2/8/26
Three weeks before I came to Ireland for the first time in 2023, I led a retreat about the wonder of bees and introduced my friends in attendance to St. Gobnait of Ballyvourney. St. Gobnait’s feast day is this coming week – February 11 – and this year, I find myself living only 20 minutes from Ballyvourney, her tiny town in County Cork. I am still introducing Gobnait to my friends. She is who I want to be when I grow up.
St. Gobnait is the patron saint of bees, and she is usually depicted with her beloved bees and/or with their hives. Tradition tells us that she lived in the 6th century and that she traveled extensively through the west of Ireland. Along the ways she walked, she was called to establish communities, and then…she was called to leave them.
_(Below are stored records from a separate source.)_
- Ge2BiGaTe5 (space group R3m), neutral Ge_Bi center, 36 atoms per supercell: r2SCAN+rVV10 (remark: doubtful) DOS near EF (about ±0.4 eV) 0.301 states/eV per atom
- Y6ZnTe3S2 (space group C2/m), P_S center, 1 of 6 replaced: hybrid DFT (HSE06) ΔE_sub 0.49 eV
- Zr4S7Se (space group P3m1), Ta substituting for Zr (site 2 of 4), 1 in 12: HSE06+D3(BJ) theoretical E_gap (HOMO-LUMO) 0.000 eV
- Cu2SO5 (space group C2/m): DFT-PBEsol (remark: doubtful: the moment doesn't fit the electron count, so bands are partly filled on this k-mesh) DOS near EF (about ±0.4 eV) 0.333 states/eV per atom, degree of spin polarisation around EF -26.76 %, largest single-site spin moment (m_max) 0.409 Bohr magnetons; vs experimental value: ordered moment = 0.86 μB (monoclinic dolerophanite, for Cu, 1.5 K, neutron powder diffraction)
- CaMnSb2 (space group P4/nmm), neutral Va_Sb center (8-fold site), 32 atoms per supercell: TASK (remark: not the ground state) DOS near EF (about ±0.4 eV) 0.332 states/eV per atom, degree of spin polarisation around EF -14.71 %, cell spin magnetic moment 38.45 Bohr magnetons, largest single-site spin moment (m_max) 4.432 Bohr magnetons
- Pt3Si (space group C2/m), (010) facet, 11.7 Å thick layer: DFT-PBEsol work function Φ 5.27 eV
- AuAg2In (space group P4/mmm), Pb_In center, 1 of 8 replaced: DFT-PBEsol ΔE_sub 0.73 eV
- CsRbBr2F12 (space group R-3m): r2SCANh theoretical band gap Eg 5.17 eV
- Ag2PbMnCl6 (space group R-3), (10-10) surface, 7.7 Å film: DFT (r2SCAN) γ_surf 0.16 J m⁻²
- GeAs2Te4 (space group R-3m), Br substituting for Te (6-fold site), 1 in 16: DFT (r2SCAN) (remark: doubtful: it includes the strain energy of another functional's geometry) ΔE_sub -0.20 eV
- SrZrPI (space group R3m), (11-20) surface, 8.1 Å film: DFT-PBEsol γ_surf 0.70 J m⁻²
- Au4CuGa (space group Cmmm), (010) facet, 5.4 Å thick layer: DFT-PBEsol work function Φ 4.83 eV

She kept building and leaving until she finally arrived in Ballyvourney. It is there that she built her third and final community after finding God’s sign of nine white deer.
My own fascination with St. Gobnait comes directly from her relationship with bees and all her moving around. I marvel at her loving without abandon as she built places of refuge for men and women of God, and I marvel at her willingness to leave everything behind nonetheless as soon as she knew she must do so. When God said “Go,” Gobnait went. And when it is time to swarm, the bees do the same. They swarm. The bees – and Gobnait – do not sit around pining for all that will be left behind, nor do they arrive to the task of building a hive/community in a new place with anything less than their full efforts. Gobnait, like the bees, built each community she began with total dedication and to the best of her ability. Bees might well be her model. They build each hive to the exact specifications that make a community thrive, and they do not waver in their work just because it has all been done before. Their goal is not to be lauded or to stay forever, but simply to do the best they can to ensure well-being and then also be ready to do it all again. The work is not over just because the hive or the community is complete….and each resurrection requires a death. More on this in Lent….
In my humble opinion, Gobnait is salt of the earth – a light on the hill. Her example – the example of the bees – is an example of the unabashed love and simultaneous non-attachment required to be and to do good in the world. This week as we celebrate her healing powers, I find my healing in her reminder that, like the bees and our beloved saint, we aren’t always called to stay in one place forever. We don’t have to stay in jobs, relationships, or environments no longer meant for us just because they used to be the “just right” thing or because we “worked really hard” to build them to begin with. And the same goes for our religions. Religion that does not remember that the rules are not the “reason for being” is religion that has lost its flavor…lost its ability to be light. Gobnait’s example reminds us we do not have to stay in religion that cannot remember we are meant for more.
This week and always, we can seek the places of our resurrection over, and over, and over again. And we are, in fact, called to do so, for it is in both the “building the best we can right now” and also in the “going when it is time to do so” that righteousness can be found. And that ain’t no easy work…
St. Gobnait of Ballyvourney, pray for us.